Budget Bill Gives Boost to Efforts to Restore Amtrak Service Along the

Gulf Coast proponents of restoring Amtrak service are looking toward a provision of the recently approved federal budget as a cause for optimism.

The $1.3 trillion omnibus bill contains $20 million for a grant program aimed at initiating, restoring or enhancing passenger rail service.

An aide to Florida Senator Bill Nelson said the program is competitive but was created with the Gulf Coast service in mind.

The Southern Rail Commission said the budget bill contained $592 million for the Consolidated Rail Infrastructure and Safety Improvements grant program, which has $35.5 million to restore lost passenger service.

The Gulf Coast Rail Service Working Group, a partnership between the Federal Railroad Administration, Southern Rail Commission and 28 cities, regional planning councils and state departments of transportation last July sent a report to Congress that urges creation of daily Amtrak service between New Orleans and Orlando.

The route was served by Amtrak’s Sunset Limited until that service was suspended following extensive damage to the route by Hurricane Katrina in 2005.

The report estimated the cost of service restoration at $115 million, but track owner CSX contends it would be $2 billion.

The working group has expressed doubt about the CSX figure but said it could not validate it without knowing the methodology behind the estimate.

Since the report was completed, CSX has offered for sale the track between Jacksonville and Pensacola, Florida, that Amtrak once used.

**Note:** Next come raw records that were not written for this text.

O 12.36 5.018 4.926
O 7.222 9.958 4.935
O 7.332 12.704 4.929
O 3.575 2.848 5.127
O 3.715 5.641 5.062
O 10.312 2.809 5.202
Zn 1.394 4.242 5.444
O 0.259 2.593 5.527
O 12.634 0.188 5.608
In 5.508 2.071 5.639
Ga 2.99 9.39 5.723
O 1.359 7.464 5.761
Ga 11.779 3.577 5.979
O 6.562 6.229 5.972
O 11.911 10.684 5.971
O 2.222 0.236 6.078
O 4.208 10.839 6.085
Ga 8.737 2.684 6.216
In 10.701 12.616 6.184
In 8.645 6.377 6.323
O 1.546 10.367 6.293
In 12.572 6.588 6.418
O 4.057 8.205 6.594
Ga 8.063 9.814 6.575
O 5.388 0.2 6.78
Zn 0.681 1.163 6.93
O 9.072 8.368 6.859
O 9.15 11.324 6.922
O 8.57 4.3 6.951
In 2.956 6.425 7.003
O 8.998 1.084 7.085
O 1.163 5.127 7.136
O 5.955 3.072 7.334
In 7.426 12.659 7.29
O 10.584 6.28 7.466
In 3.463 12.379 7.46
Zn 6.293 4.999 7.581
O 6.766 10.607 7.65
In 0.031 10.049 7.699
O 11.643 3.751 7.776
In 5.025 9.56 7.85
O 12.784 7.944 8.048
O 4.463 5.463 8.145
O 11.066 12.947 8.263
In 10.558 8.081 8.562
H 7.019 0.923 8.721
O 0.557 1.758 8.715
In 9.72 4.604 8.665
O 7.741 5.975 8.694
In 5.459 1.673 8.85
In 0.434 3.924 8.78
O 3.592 10.769 8.813
O 0.898 11.738 8.758
O 3.58 0.785 8.924
O 11.372 10.032 8.893
Ga 9.695 1.015 9.049
O 2.597 7.38 8.957
Zn 9.916 11.282 8.952
O 5.626 8.086 9.19
O 2.433 3.645 9.446
O 8.479 12.611 9.418
O 9.331 2.713 9.521
Ga 4.016 4.532 9.637
In 12.624 0.12 9.742
Ga 7.299 7.402 9.722
O 8.835 8.492 9.728
Ga 2.118 10.93 9.928
In 0.766 7.311 9.976
Ga 4.08 7.491 10.037
O 5.199 3.248 10.158
In 2.378 1.794 10.296
O 0.261 5.333 10.284
O 1.014 9.441 10.368
O 10.366 4.933 10.56
O 11.572 7.762 10.592
O 10.77 0.832 10.684
O 4.207 5.868 10.947
O 7.099 10.622 10.927
Ga 7.256 12.466 10.867
O 5.731 0.405 11.034
O 10.013 10.716 11.029
O 1.113 0.434 11.105
Zn 10.609 2.957 11.076
In 12.028 9.79 11.069
Ga 8.598 9.533 11.267
O 3.965 8.718 11.43
O 7.032 7.858 11.523
O 12.382 11.774 11.504
Ga 10.909 6.311 11.559
O 2.718 11.229 11.644
O 12.509 3.033 11.695
Zn 5.353 2.297 11.809
O 1.772 7.186 12.044
O 3.512 1.7 12.132
Ga 0.354 4.605 12.102
In 5.706 9.532 12.106
In 10.36 12.436 12.201
O 2.212 4.295 12.358
Ga 3.039 5.918 12.406
In 2.125 9.266 12.449
In 4.009 12.709 12.405
O 8.228 12.995 12.421
Ga 0.414 12.827 12.68
O 12.235 5.883 12.757
O 9.563 6.446 12.831
O 9.92 2.923 13.026
O 13.074 9.162 12.96
O 5.503 11.383 13.069

A periodic cell (Ga24HIn36O102Zn12, charge -1), relaxed in HSE06:
175
Lattice="13.0751 0 0 0 13.0751 0 0 0 13.0751" pbc="T T T"
O 8.765 9.285 0.004
O 5.499 11.347 0.02
O 6.461 3.023 0.07
O 11.701 0.369 0.375
In 7.817 7.404 0.391
Zn 2.394 2.728 0.545
In 8.134 1.908 0.593
In 12.239 2.33 0.634
O 1.1 1.196 0.745
Zn 12.558 7.451 0.74
O 4.176 6.08 0.839
In 9.375 4.718 0.875
O 6.023 8.529 0.933
O 1.035 11.593 0.856
In 7.112 12.088 1.031
O 0.364 3.897 1.068
O 10.71 11.123 1.13
In 5.598 4.479 1.308
O 7.422 5.507 1.256
O 3.207 9.087 1.293
O 3.544 13.064 1.345
Ga 4.492 7.731 1.607
In 12.59 10.319 1.567
Ga 9.595 9.626 1.724
O 9.061 0.465 1.797
O 11.144 8.395 1.828
O 6.579 0.831 1.951
O 3.964 3.175 1.996
Ga 1.776 12.957 2.026
Zn 4.698 1.267 2.184
O 0.562 6.858 2.264
O 7.987 10.767 2.274
O 10.868 5.092 2.402
O 8.521 8.072 2.403
In 10.917 12.914 2.374
O 8.603 3.206 2.465
Ga 3.394 10.319 2.72
O 11.75 2.052 2.831
In 13.07 4.938 2.754
In 6.755 9.134 3.02
O 5.169 10.645 3.047
O 12.829 12.581 3.086
In 10.209 6.996 3.229
O 5.32 7.577 3.29
O 1.66 1.258 3.418
Zn 10.372 3.392 3.365
O 2.338 11.673 3.379
O 5.633 4.688 3.484
In 8.112 1.05 3.559
O 1.811 4.426 3.627
O 13.071 9.769 3.557
Ga 3.629 4.153 3.741
Zn 7.641 4.497 3.673
O 10.075 10.095 3.652
In 1.114 7.946 3.827
O 2.875 9.018 3.96
O 4.665 0.638 4.147
Ga 12.967 1.305 4.052
Zn 8.637 11.285 4.156
O 8.91 5.798 4.348
O 9.897 12.956 4.278
Ga 5.356 6.29 4.618
Ga 11.459 9.492 4.595
Ga 2.949 1.151 4.667
In 0.675 11.53 4.741
In 5.502 11.784 4.739
O 7.441 2.564 4.843
O 11.506 7.685 4.808
O 12.365 5.006 4.94
O 7.229 9.944 4.917
O 7.331 12.685 4.917
O 3.712 5.652 5.049
O 3.616 2.838 5.098
O 10.306 2.806 5.21
Zn 1.352 4.257 5.441
O 0.242 2.574 5.524
O 12.661 0.151 5.602
In 5.527 2.075 5.62
Ga 3.012 9.454 5.725
O 1.323 7.41 5.751
Ga 11.774 3.564 5.984
O 6.549 6.246 5.965
O 11.896 10.658 5.953
O 2.278 0.272 6.118
O 4.223 10.886 6.081
Ga 8.729 2.693 6.22
In 10.723 12.57 6.172
In 8.627 6.385 6.336
O 1.514 10.356 6.256
In 12.548 6.584 6.426
O 4.014 8.251 6.631
Ga 8.049 9.815 6.565
O 5.444 0.246 6.802
Zn 0.699 1.152 6.921
O 8.608 4.314 6.946
O 9.036 8.366 6.885
O 9.139 11.324 6.915
In 2.936 6.444 6.998
O 8.949 1.101 7.109
O 1.168 5.12 7.147
O 5.973 3.105 7.294
In 7.436 12.656 7.295
O 10.578 6.303 7.474
In 3.546 12.43 7.467
Zn 6.259 5.043 7.578
O 6.745 10.61 7.627
In 0.016 10.043 7.68
O 11.665 3.777 7.774
In 5.015 9.569 7.881
O 12.783 7.952 8.045
O 4.419 5.455 8.135
O 11.055 12.956 8.235
In 10.55 8.089 8.571
O 0.556 1.755 8.707
In 9.744 4.609 8.656
O 7.722 5.989 8.683
H 7 0.912 8.839
In 5.497 1.748 8.811
In 0.451 3.925 8.781
O 3.58 10.803 8.791
O 0.855 11.709 8.773
O 3.639 0.82 8.926
O 11.365 10.029 8.881
Ga 9.685 1.02 9.037
O 2.588 7.376 8.968
Zn 9.922 11.295 8.952
O 5.612 8.085 9.195
O 8.466 12.615 9.414
O 9.363 2.723 9.511
O 2.427 3.628 9.481
Ga 3.997 4.536 9.641
In 12.615 0.125 9.729
Ga 7.293 7.405 9.725
O 8.835 8.483 9.747
Ga 2.107 10.927 9.918
In 0.762 7.306 9.978
Ga 4.064 7.495 10.051
O 5.208 3.272 10.154
In 2.392 1.765 10.281
O 0.274 5.328 10.284
O 1.023 9.432 10.38
O 10.361 4.962 10.544
O 11.57 7.779 10.591
O 10.767 0.809 10.66
O 4.186 5.868 10.947
Ga 7.265 12.465 10.885
O 7.112 10.621 10.951
O 10.028 10.72 11.028
O 5.739 0.371 11.131
O 1.084 0.461 11.095
Zn 10.585 2.979 11.089
In 12.046 9.796 11.058
Ga 8.617 9.54 11.269
O 3.977 8.745 11.422
O 7.019 7.84 11.526
O 12.385 11.774 11.503
Ga 10.906 6.326 11.558
O 2.713 11.242 11.631
O 12.472 3.048 11.723
Zn 5.36 2.283 11.787
O 1.796 7.199 12.034
O 3.51 1.684 12.111
Ga 0.332 4.608 12.116
In 5.724 9.516 12.115
In 10.374 12.441 12.187
O 2.185 4.307 12.397
Ga 3.032 5.913 12.414
In 2.136 9.267 12.438
In 4.03 12.691 12.409
O 8.25 12.979 12.439
O 12.249 5.925 12.736
Ga 0.412 12.837 12.67
O 9.563 6.426 12.831
O 9.874 2.932 13.024
O 0.018 9.176 12.969

A periodic cell (Ga24HIn36O102Zn12, charge +1), relaxed in r2SCAN:
175
Lattice="13.0751 0 0 0 13.0751 0 0 0 13.0751" pbc="T T T"
O 6.459 3.006 0.091
O 11.69 0.396 0.4
In 7.788 7.43 0.391
In 8.129 1.875 0.59
In 12.245 2.354 0.719
Zn 2.308 2.831 0.742
O 1.113 1.197 0.816
O 4.161 6.08 0.837
Zn 12.635 7.431 0.772
In 9.332 4.697 0.935
O 5.996 8.603 0.898
O 1.036 11.594 0.905
O 0.46 3.889 1.107
O 10.723 11.127 1.116
In 7.032 12.075 1.056
O 7.385 5.528 1.249
In 5.575 4.469 1.317
O 3.175 9.087 1.306
O 3.518 13.001 1.527
Ga 4.489 7.743 1.589
In 12.599 10.276 1.583
Ga 9.61 9.63 1.705
O 9.062 0.447 1.81
O 11.174 8.387 1.803
O 6.547 0.817 2.008
O 3.935 3.153 2.041
Ga 1.705 12.959 2.141
Zn 4.678 1.271 2.261
O 0.624 6.828 2.274
O 7.997 10.774 2.268
O 10.903 5.062 2.386
O 8.542 8.079 2.386
In 10.93 12.911 2.407
O 8.601 3.194 2.474
Ga 3.382 10.352 2.712
In 0.013 4.918 2.81
O 11.762 2.08 2.888
O 5.191 10.683 2.933
In 6.767 9.127 2.996
O 12.862 12.61 3.122
In 10.235 6.979 3.191
O 5.354 7.565 3.261
Zn 10.359 3.424 3.415
O 1.681 1.297 3.494
O 5.62 4.682 3.499
O 2.339 11.667 3.467
In 8.111 1.054 3.575
O 0.035 9.735 3.576
O 10.122 10.115 3.63
O 1.827 4.371 3.684
Zn 7.599 4.446 3.7
Ga 3.659 4.156 3.805
In 1.225 7.934 3.819
O 2.968 9.038 3.982
Ga 12.982 1.319 4.116
Zn 8.665 11.284 4.147
O 4.693 0.623 4.283
O 8.927 5.735 4.272
O 9.89 12.942 4.306
Ga 5.385 6.309 4.628
Ga 11.481 9.457 4.595
In 5.524 11.721 4.684
Ga 2.965 1.17 4.752
O 7.409 2.581 4.839
O 11.472 7.651 4.818
In 0.685 11.5 4.801
O 12.347 4.978 4.946
O 7.23 9.965 4.894
O 3.72 5.698 5.033
O 7.312 12.7 4.982
O 10.278 2.779 5.236
O 3.663 2.857 5.198
Zn 1.373 4.215 5.493
O 0.245 2.561 5.601
O 12.695 0.138 5.652
In 5.557 2.045 5.746
O 1.349 7.435 5.769
Ga 3.064 9.471 5.755
Ga 11.758 3.537 5.995
O 6.581 6.225 5.981
O 11.947 10.621 5.957
O 4.284 10.921 6.125
O 2.295 0.285 6.194
Ga 8.674 2.698 6.231
In 8.679 6.377 6.236
In 10.775 12.527 6.181
O 1.59 10.378 6.336
In 12.573 6.572 6.409
Ga 8.08 9.769 6.536
O 4.068 8.244 6.628
O 9.094 8.336 6.819
O 8.585 4.347 6.907
O 9.204 11.267 6.9
Zn 0.71 1.128 7.002
In 2.974 6.431 6.984
O 5.552 0.304 7.157
O 8.91 1.141 7.159
O 1.165 5.121 7.162
In 7.509 12.575 7.237
O 6.23 2.98 7.435
O 10.59 6.272 7.474
Zn 6.35 4.986 7.632
O 6.819 10.546 7.64
In 3.524 12.403 7.552
In 0.063 10.011 7.717
O 11.647 3.743 7.793
In 5.064 9.555 7.897
O 4.462 5.353 8.062
O 12.776 7.916 8.055
O 11.056 12.96 8.251
In 10.554 8.092 8.541
In 9.786 4.585 8.576
O 0.533 1.749 8.776
In 0.449 3.91 8.785
O 7.75 5.885 8.812
O 0.885 11.722 8.797
In 5.472 1.675 8.903
O 11.383 10.036 8.88
O 3.615 10.753 8.853
O 3.557 0.8 9.004
Ga 9.687 1.044 9.009
O 2.603 7.308 8.963
Zn 9.919 11.308 8.952
O 5.621 8.035 9.193
O 8.384 12.702 9.296
O 2.4 3.666 9.527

Knox Ross, vice chairman of the Southern Rail Commission, is optimistic that if CSX sells the track that could boost efforts to restore passenger service to the Florida panhandle.

“(State and federal regulators) could make the passenger train a condition of sale,” Ross said. “That they have to maintain the line to at least current standard, and that they have to allow the (passenger) train.”

The Southern Rail Commission is also seeking twice-daily rail service between New Orleans and Mobile, Alabama.

“We’ve got a short-term opportunity to get something done,” he said.

One stumbling block to service restoration could be the lack of positive train control on the line between Pensacola to Orlando.